Deans Pond resident David Ciccone was one of the lucky South Brunswick residents.
After the destructive Superstorm Sandy left the entire township without power for weeks, Ciccone was fortunate to have his section of town regain power within a day of the storm. However, once his family regained power, Ciccone realized the full scope of the damage not only in South Brunswick, but throughout the state.
"I couldn't get anywhere and I couldn't leave because Route 130 was blocked. I felt helpless and wanted to help," Ciccone said. "So I sat with my family and we tried to figure out ways we could try to help people hit by the storm."
While researching the affect of the storm on the area, Ciccone discovered a Facebook post from Jenkinson's Aquarium in Point Pleasant about an urgent need for batteries. Without power, the aquarium was running on generators and batteries to keep its animals alive.
"For my three kids, it was a scary night with the winds so bad, but when we got power back and they saw the devastation on TV, it hit them pretty good about how bad this storm was," Ciccone said. "They know Jenkinson's, it's a place they've been. So when they saw how bad it was there, that's when it really hit home for them."
Ciccone did some research, which led him to reach out to Procter & Gamble, who owns Duracell. Ciccone spoke with a public relations representative and informed them about the situation at the Jersey Shore.
"I told them about the situation I read on Jenkinson's Facebook page, that they had an urgent need for batteries and no one can get them," he said.
Ciccone then reached out to the Asbury Park Press for contact information for a Jenkinson's representative, who he soon connected with Proctor & Gamble. But the company didn't stop there, as they formed the Duracell Rapid Response team and Mobile Relief Centers. The initiatives provided Sandy victims with showers, personal care kits, household products and baby products all for free. The Duracell teams also provided charging stations for mobile phones and electronic devices, along with Internet access so people could use their email and social media accounts.
Jenkinson's sent Ciccone a message thanking him for the outpouring of support for the aquarium after the building received a truck generator.
"Proctor & Gamble said your one request helped spike this whole idea off," Ciccone said.
Beyond teaching his three young children about helping others in need, Ciccone said the experience helped show the impact they can have with a few small good deeds.

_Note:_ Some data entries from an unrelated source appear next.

With r2SCAN, we obtain for monoclinic CoAsTe (P2₁/c, monoclinic) an absolute value of eQV_zz/h at the arsenic nucleus of 160 MHz, a highest zero-field quadrupole resonance frequency of the As nuclei of 79.8 MHz, an EFG tensor eigenvalue V_zz for Te of 17.9 ×10²¹ V/m² and an asymmetry parameter η of the Te EFG tensor of 0.80.
Calculations on trigonal SnScCsI₆ (P312, trigonal) with r2SCAN+rVV10 yield an absolute value of eQV_zz/h at the iodine nucleus of 358 MHz and a highest zero-field quadrupole resonance frequency of the I nuclei of 105 MHz.
With r2SCAN, we obtain for monoclinic Ga₆Zn₂Mg (C2/c, monoclinic) an absolute value of eQV_zz/h at the zinc nucleus of 13.8 MHz and a highest zero-field quadrupole resonance frequency of the Zn nuclei of 3.89 MHz.
With r2SCAN, we obtain for rhombohedral Zn₃NiMg₂ (R3̄m, rhombohedral) an absolute value of eQV_zz/h at the zinc nucleus of 17.8 MHz and a highest zero-field quadrupole resonance frequency of the Zn nuclei of 5.30 MHz.
Calculations on orthorhombic CuCoTi (Cmcm, orthorhombic) with r2SCAN yield an absolute value of eQV_zz/h at the cobalt nucleus of 36.4 MHz, a highest zero-field quadrupole resonance frequency of the Co nuclei of 7.71 MHz, an EFG tensor eigenvalue V_zz for Cu of 0.44 ×10²¹ V/m², an asymmetry parameter η of the Cu EFG tensor of 0.57, an absolute value of eQV_zz/h at the copper nucleus of 2.33 MHz and a highest zero-field quadrupole resonance frequency of the Cu nuclei of 1.22 MHz.
With r2SCAN+rVV10, we obtain for monoclinic AuRbBrCl₂ (C2/m, monoclinic) an absolute value of eQV_zz/h at the bromine nucleus of 283 MHz, a highest zero-field quadrupole resonance frequency of the Br nuclei of 141 MHz, an EFG tensor eigenvalue V_zz for Cl of 26.3 ×10²¹ V/m², an asymmetry parameter η of the Cl EFG tensor of 0.09, an absolute value of eQV_zz/h at the chlorine nucleus of 52.0 MHz and a highest zero-field quadrupole resonance frequency of the Cl nuclei of 26.0 MHz.
With r2SCAN, we obtain for Ag2ZnAl (Pmm2) an absolute value of eQV_zz/h at the aluminum nucleus of 5.47 MHz and a highest zero-field quadrupole resonance frequency of the Al nuclei of 1.64 MHz.
With r2SCAN, we obtain for Ca4GaBi (C2/c) an absolute value of eQV_zz/h at the bismuth nucleus of 178 MHz and a highest zero-field quadrupole resonance frequency of the Bi nuclei of 29.1 MHz.
Calculations on trigonal KCs₂I₃ (P3̄m1, trigonal) with r2SCAN+rVV10 yield an absolute value of eQV_zz/h at the potassium nucleus of 0.794 MHz and a highest zero-field quadrupole resonance frequency of the K nuclei of 0.397 MHz.
With r2SCAN+rVV10, we obtain for trigonal BiCl₃ (P3̄1m, trigonal) an absolute value of eQV_zz/h at the chlorine nucleus of 20.6 MHz and a highest zero-field quadrupole resonance frequency of the Cl nuclei of 10.3 MHz.
Calculations on rhombohedral SnZnIrSr (R3m, rhombohedral) with r2SCAN yield an absolute value of eQV_zz/h at the zinc nucleus of 32.1 MHz, a highest zero-field quadrupole resonance frequency of the Zn nuclei of 9.63 MHz, an EFG tensor eigenvalue V_zz for Sn of 2.76 ×10²¹ V/m² and an asymmetry parameter η of the Sn EFG tensor of 0.00.
With r2SCAN+rVV10, we obtain for monoclinic TaBiF₈ (P2₁/m, monoclinic) an absolute value of eQV_zz/h at the tantalum nucleus of 249 MHz and a highest zero-field quadrupole resonance frequency of the Ta nuclei of 49.8 MHz.
Calculations on rhombohedral VKCs₂F₆ (R3̄m, rhombohedral) with r2SCAN+U yield an absolute value of eQV_zz/h at the potassium nucleus of 0.081 MHz, a highest zero-field quadrupole resonance frequency of the K nuclei of 0.041 MHz, an EFG tensor eigenvalue V_zz for V of 8.51 ×10²¹ V/m², an asymmetry parameter η of the V EFG tensor of 0.00, an absolute value of eQV_zz/h at the vanadium nucleus of 10.7 MHz and a highest zero-field quadrupole resonance frequency of the V nuclei of 2.29 MHz.
Calculations on alpha-V₂CoO₆ with r2SCAN+U yield an absolute value of eQV_zz/h at the vanadium nucleus of 7.01 MHz and a highest zero-field quadrupole resonance frequency of the V nuclei of 1.47 MHz.
Calculations on orthorhombic ZnCo (Pmma, orthorhombic) with r2SCAN yield an absolute value of eQV_zz/h at the zinc nucleus of 6.29 MHz and a highest zero-field quadrupole resonance frequency of the Zn nuclei of 1.69 MHz.
With r2SCAN, we obtain for Sc2PdIn8 (P4/mmm) an absolute value of eQV_zz/h at the palladium nucleus of 10.9 MHz and a highest zero-field quadrupole resonance frequency of the Pd nuclei of 3.26 MHz.
Calculations on monoclinic MgCl₂·12H₂O (P2₁/c, monoclinic) with r2SCAN+rVV10 yield an absolute value of eQV_zz/h at the chlorine nucleus of 2.37 MHz and a highest zero-field quadrupole resonance frequency of the Cl nuclei of 1.34 MHz.
Calculations on monoclinic CuMnSe₂O₈ (C2/m, monoclinic) with r2SCAN+U yield an absolute value of eQV_zz/h at the manganese nucleus of 40.7 MHz, a highest zero-field quadrupole resonance frequency of the Mn nuclei of 11.1 MHz, an EFG tensor eigenvalue V_zz for Se of -5.96 ×10²¹ V/m² and an asymmetry parameter η of the Se EFG tensor of 0.31.
With r2SCAN+rVV10, we obtain for monoclinic RbSH (P2₁/m, monoclinic) an absolute value of eQV_zz/h at the hydrogen nucleus of 0.158 MHz, a highest zero-field quadrupole resonance frequency of the H nuclei of 0.119 MHz, an EFG tensor eigenvalue V_zz for S of 19.7 ×10²¹ V/m², an asymmetry parameter η of the S EFG tensor of 0.00, an absolute value of eQV_zz/h at the sulfur nucleus of 33.0 MHz and a highest zero-field quadrupole resonance frequency of the S nuclei of 16.5 MHz.
Calculations on orthorhombic ZnCaKF₆ (Imma, orthorhombic) with r2SCAN yield an absolute value of eQV_zz/h at the calcium nucleus of 4.63 MHz, a highest zero-field quadrupole resonance frequency of the Ca nuclei of 0.991 MHz, an EFG tensor eigenvalue V_zz for Zn of -8.02 ×10²¹ V/m², an asymmetry parameter η of the Zn EFG tensor of 0.02, an absolute value of eQV_zz/h at the zinc nucleus of 23.7 MHz and a highest zero-field quadrupole resonance frequency of the Zn nuclei of 7.10 MHz.
Calculations on TiTaMoGa (P4mm) with r2SCAN yield an absolute value of eQV_zz/h at the tantalum nucleus of 298 MHz, a highest zero-field quadrupole resonance frequency of the Ta nuclei of 63.9 MHz, an EFG tensor eigenvalue V_zz for Mo of 7.25 ×10²¹ V/m², an asymmetry parameter η of the Mo EFG tensor of 0.00, an absolute value of eQV_zz/h at the molybdenum nucleus of 3.86 MHz and a highest zero-field quadrupole resonance frequency of the Mo nuclei of 1.16 MHz.
With r2SCAN+rVV10, we obtain for hexagonal Ba₃AsN (P6₃/mmc, hexagonal) an absolute value of eQV_zz/h at the arsenic nucleus of 21.9 MHz, a highest zero-field quadrupole resonance frequency of the As nuclei of 11.0 MHz, an EFG tensor eigenvalue V_zz for N of -0.59 ×10²¹ V/m², an asymmetry parameter η of the N EFG tensor of 0.00, an absolute value of eQV_zz/h at the nitrogen nucleus of 0.290 MHz and a highest zero-field quadrupole resonance frequency of the N nuclei of 0.217 MHz.
Calculations on monoclinic CuSrKBr₄ (P2₁/m, monoclinic) with r2SCAN+rVV10 yield an absolute value of eQV_zz/h at the strontium nucleus of 33.2 MHz, a highest zero-field quadrupole resonance frequency of the Sr nuclei of 5.37 MHz, an EFG tensor eigenvalue V_zz for Cu of -0.56 ×10²¹ V/m², an asymmetry parameter η of the Cu EFG tensor of 0.05, an absolute value of eQV_zz/h at the copper nucleus of 2.97 MHz and a highest zero-field quadrupole resonance frequency of the Cu nuclei of 1.48 MHz.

"I felt guilty that I had power back so quickly when I saw my friends and family without it," he said. "I thought I might be able to do something using my previous skills working with computers and writing articles for technical magazines to help someone. I work in sales and I used some of those skills for something that really impacted people, which is very rewarding. I wanted to share this story because God forbid we're in another situation like this and it's my family in need, if someone does something like this behind the scenes, then that's a great thing. As a community we can do a lot more than we realize at the time."